It's that explanation I gave above: the attractor works because the affines are pulling towards points on lines parallel to the edges. With four points, you're no longer pulling towards lines. There's another attractor formulation that would produce a square version of the gasket, but it's not just adding a point to the Sierpinski attractor.

A brief point of confusion:

You say that affine transformations are sets of linear equations--but they are not linear transformations, right? (Due to the presence of translations).

Thanks

Right -- in fact, every affine transformation is a linear transformation followed by a translation.

It's interesting to compare this affine transform method of construction with an L-System construction of a gasket:

Initialize: 1
0 -> [0 0; 0 0] (these are 2x2 "pixel" matrices)
1 -> [1 1; 1 0]

where 0 will represent "off" gasket, and 1 will be "on" gasket.

An interesting thing is that your start "point" can be an image (say lenna.jpg) and even then the result is the same. In fact the fractal is the fixed point of the affine transformation, the only image that don't change after apply the AT.

A few years ago, I decided to write a screen-saver that created random affine-generated fractals for prettiness' sake. It was actually rather difficult to reliably come up with a set of random transformations that didn't either "look boring" or produce unbounded results.

Eventually, I hit on generating each affine transformation as the product of four different types of point transforms (a scaling factor, a rotation, a 1D contraction like the one you show above, and a "Lorentz boost" - a symmetric matrix with equal values along the diagonal), plus a displacement. This means that you miss out on some classics (I do get occasional ferns, but never with the "stem"), but the results are generally pretty good.

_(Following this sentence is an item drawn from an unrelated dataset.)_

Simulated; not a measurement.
{"formula": "C12H14Cl2N2O2", "space_group": "C2/c", "property": "refractive index and optical absorption", "method": {"name": "r²SCAN+rVV10 by independent particles, moved to HSE06's gap, without excitons, local fields, phonons or spin–orbit coupling", "program": "dft", "known_error": "In our tests on three crystals of molecules or rare-gas atoms the refractive index was 6 to 9% too high, partly because their relaxed cells are denser than the measured ones."}, "notes": ["Local fields, which are strong in a molecule or a molecular ion, would lower the index most along its bonds, and can halve the birefringence, though they hardly changed a carbonate's.", "The onsets rest on HSE06's gap, which is too narrow in such crystals, and leave out excitons, which lower a real edge and so take back much of that error, or reverse it. In our two tests, that gap lay 0.3 and 0.4 eV above the measured edge of absorption.", "Coordinates of k are in the reciprocal axes of the conventional cell.", "The remaining notes are on the crystal's structure and ground state.", "In a crystal of molecules, the gap in r²SCAN+rVV10 was typically 35 to 45% narrower than by G₀W₀ in our tests."], "structure": {"cell": {"a": 20.245, "b": 7.052, "c": 9.313, "beta": 108.7}, "sites": [["C", "4e", 0, 0.11, 0.25], ["C", "4e", 0, 0.7179, 0.25], ["C", "8f", 0.0484, 0.1844, 0.8662], ["C", "8f", 0.0483, 0.0132, 0.3682], ["C", "8f", 0.0992, 0.1193, 0.4968], ["C", "8f", 0.2103, 0.4765, 0.8774], ["C", "8f", 0.2207, 0.0391, 0.6382], ["H", "4e", 0, 0.2638, 0.25], ["H", "4e", 0, 0.5645, 0.25], ["H", "8f", 0.0866, 0.2614, 0.956], ["H", "8f", 0.0927, 0.0812, 0.6052], ["H", "8f", 0.0904, 0.2721, 0.4817], ["H", "8f", 0.1819, 0.0563, 0.4086], ["H", "8f", 0.2053, 0.3233, 0.8604], ["H", "8f", 0.2048, 0.4849, 0.4861], ["O", "8f", 0.2123, 0.0506, 0.7635], ["N", "8f", 0.1708, 0.0746, 0.5071], ["Cl", "8f", 0.1397, 0.4192, 0.2303]], "relaxed_in": "r²SCAN+rVV10", "starting_structure": "a measured one from the Crystallography Open Database"}, "values": {"refractive_index_at_long_wavelengths": 1.71, "electronic_permittivity": 2.92, "refractive_index_at_589_nm": 1.74, "refractive_index_at_589_nm_by_polarisation": {"at 29° from a": 1.61, "along b": 1.7, "at 47° from c": 1.9}, "birefringence_at_long_wavelengths": 0.261, "birefringence_at_589_nm": 0.292, "abbe_number": 32, "onset_of_direct_absorption_at_1_per_μm_eV": 5.19, "onset_above_band_gap_eV": 0.14, "onset_of_direct_absorption_at_10_per_μm_eV": 5.22, "direct_absorption_at_589_nm_per_μm": 0, "efficiency_of_an_ideal_solar_cell_0.5_μm_thick_by_direct_absorption_percent": 0.0}, "ground_state": {"method": "r²SCAN+rVV10", "program": "dft", "energy_above_hull_meV_per_atom": 236, "magnetic_order": "none"}, "notes_on_the_results": {"notes": ["Every transition is moved up by 0.86 eV, which makes the least direct gap 5.19 eV, as in HSE06. The band gap in HSE06 is 5.05 eV, and without phonons nothing is absorbed between the two.", "The transition across r²SCAN+rVV10's least direct gap, at a point near k = (0.43, 0.03, −0.33), is weak: its Kane energy 2|p|²/m is 0.11 eV, as a mean over polarisations. The first transition at that point whose mean Kane energy is 1 eV or more lies 0.53 eV higher. But absorption is strong just above that gap, so the transition across the least direct gap doesn't describe the edge.", "Some polarisation reaches 1 per μm at 5.19 eV, and at 5.60 eV all of them do, a spread of 0.42 eV. The first polarisation lies at 37° from c and the last at 28° from a, 80° apart.", "Up to 12 eV, the mean ε₂, smoothed by 0.1 eV, has peaks of 3.3 at 5.8 eV, 3.2 at 6.2 eV and 2.7 at 10.4 eV.", "The remaining notes are on the crystal's structure and ground state.", "Its volume ends 8% smaller than in the measured structure from which it began. The calculation leaves out thermal and zero-point expansion."]}, "run_times": {"this_property": ["HSE06 single point with band energies (64 atoms, 9 k-points, bands at 8 k-points): 23 s on 16 vCPUs (AMD EPYC).", "r²SCAN+rVV10 single point with independent-particle optics (64 atoms, 36 k-points, 251 bands, k·p interpolation between the k-points): 61 s on 16 vCPUs (Intel Xeon).", "r²SCAN+rVV10 single point with independent-particle optics (64 atoms, 36 k-points, 1 k-point for the optics, 96 empty bands): 26 s on 16 vCPUs (Intel Xeon).", "Together these used 29 vCPU-minutes."]}}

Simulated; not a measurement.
{"formula": "Al2Sn(BO3)2F2", "space_group": "I4_1/amd", "property": "point defect", "of": {"defect": "N on O's site", "site": ["O", "16h", 0, 0.0138, 0.8801]}, "method": {"name": "HSE06 supercell at one k-point, with the atoms held where r²SCAN left them after a search in PBEsol, and corrected for its size", "program": "VASP 6.6.1, with our DFT code for the band gap and the permittivities, and pydefect 0.10.1 for the correction", "known_error": "Only two deep acceptors' levels were checked, which were 0.06 and 0.13 eV deeper than measured; it binds localised holes less deeply than our study in r²SCAN, by up to 2 eV in the widest gaps."}, "notes": ["Charges from +1 to −1 were calculated, in a supercell of 52 atoms whose images lie 9.8 Å apart. There, at one mean-value k-point, away from Γ, VASP relaxed eleven defect structures with PBEsol, and then, with r²SCAN, the best at each charge that the defect held. A relaxation stops, often at its first step in the second functional, once it is predicted to gain under 4 meV more in the first or 8 meV in the second, and that gain is counted. One that runs out of steps may have up to 50 meV left. The size correction (after Kumagai and Oba) uses a static permittivity of 4.4 to 6.1 by axis. Of two sites it is on the one that is lowest at a charge of −1, by 0.45 eV in PBEsol. Its other charges were started only there, and on another site its levels may differ.", "Only the nearest neighbours are listed, so longer bonds may be left out.", "The remaining notes are on the crystal's structure and ground state.", "The gap in r²SCAN is typically 20 to 30% too narrow, by our tests."], "caution": "Some of these results are doubtful; see the notes after them.", "values": {"host_band_gap_eV": 5.33, "stable_charges": [0, -1], "further_charges_may_be_stable": true, "transition_levels": [{"charges": "0/-1", "above_valence_band_eV": 1.15, "below_conduction_band_eV": 4.18}]}, "structure": {"origin_choice": 2, "cell": {"a": 11.868, "c": 10.301}, "sites": [["Al", "16f", 0.1229, 0, 0], ["Sn", "8e", 0, 0.25, 0.1565], ["B", "16h", 0, 0.0851, 0.7761], ["O", "16h", 0, 0.0138, 0.8801], ["O", "32i", 0.0957, 0.1276, 0.72], ["F", "16g", 0.2294, 0.4794, 0.875]], "relaxed_in": "r²SCAN", "starting_structure": "a measured one from the Crystallography Open Database"}, "ground_state": {"method": "r²SCAN", "program": "our DFT code", "energy_above_hull_meV_per_atom": 0, "magnetic_order": "none"}, "notes_on_the_results": {"notes": ["VASP then ran HSE06 on two of the defect's structures and on the perfect cell, with the atoms held. Those are the states that were stable in r²SCAN or might become so, and the hybrid hasn't tested any other charge. The valence-band top is the perfect cell's highest level, moved by r²SCAN's step from its k-point to the true top, and the gap of 5.3 eV is HSE06's by our DFT code. These values leave out spin–orbit coupling, which narrows the ground state's gap by 0.02 eV.", "As the Fermi level rises through the gap, the defect's charge goes from 0 to −1. (0/−1) lies 1.15 eV above the valence-band top and 4.18 eV below the conduction-band bottom. No positive state was found to be stable in the gap (but no starting structure put a second hole into the first one's distortion).", "Counting from the valence-band top, the study from r²SCAN's energies, in the same gap, has (0/−1) at 2.17 eV. That study's energy at a charge of 0 isn't plain r²SCAN's, whose self-interaction tends to spread a carrier. The trapped hole's energy is taken from its orbital, as calculated in the same structure without that carrier.", "At a charge of −1, it has 1 B at 1.41 Å and 2 Al at 1.94 Å, where O had 1 B at 1.37 Å and 2 Al at 1.92 Å, and one Sn atom has moved 0.8 Å towards the defect's site. At a charge of 0, with one unpaired electron and 76% of the atoms' spin on one N, it has 1 B at 1.43 Å and 2 Al at 1.92 Å, where O had 1 B at 1.37 Å and 2 Al at 1.92 Å.", "At a charge of 0, HSE06 leaves a force of 0.8 eV/Å, net of any in the perfect cell, on an atom, so that state might gain up to some tenths of an eV by relaxing. With self-interaction taken out, the study in r²SCAN traps a hole 2.17 eV from the valence-band top, at a charge of 0. Methods can differ by half an eV or more on such a carrier, even on one structure.", "HSE06 often makes so wide a gap too narrow, by a few tenths of an eV or, in the widest, by over 2 eV, so levels may lie further from one edge or both than is given, and one just inside the true gap may be missed."]}, "run_times": {"this_property": ["Our DFT code, r²SCAN single point (52 atoms, 3×3×3 k-mesh): 24 s on 4 vCPUs (AMD EPYC).", "Our DFT code, HSE06 single point (52 atoms, 2×2×2 k-mesh): 1.7 min on 16 vCPUs (AMD EPYC).", "Our DFT code, r²SCAN single point with band energies (52 atoms, 3×3×3 k-mesh, bands at 4 k-points): 11 s on 16 vCPUs (AMD EPYC).", "Our DFT code, r²SCAN DFPT Γ-point phonons, permittivity and Born charges with their ground state (52 atoms, 3×3×3 k-mesh, further k-points of its own for the field's response): 2.6 min on 16 vCPUs (AMD EPYC).", "pydefect, finite-size charge corrections, 21 runs: 2 to 4 s each on 4 vCPUs (AMD EPYC), summing to 59 s.", "Its runs, timed or not, include those on the perfect crystal, and the semilocal search for the defect's structures."]}}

Even with some careful tuning of the limits I apply relative sizes of these parameters, my code still throws away about one out of twenty random fractals early on in the display process because of either unbounded behavior (i.e., the tendency to run off to infinity) or "boringness" (i.e., the tendency to only hit a very small number of pixels on the screen); and about another one out of twenty are "boring" in a way that my code doesn't detect (i.e., the tendency to fill space diffusely with little apparent structure).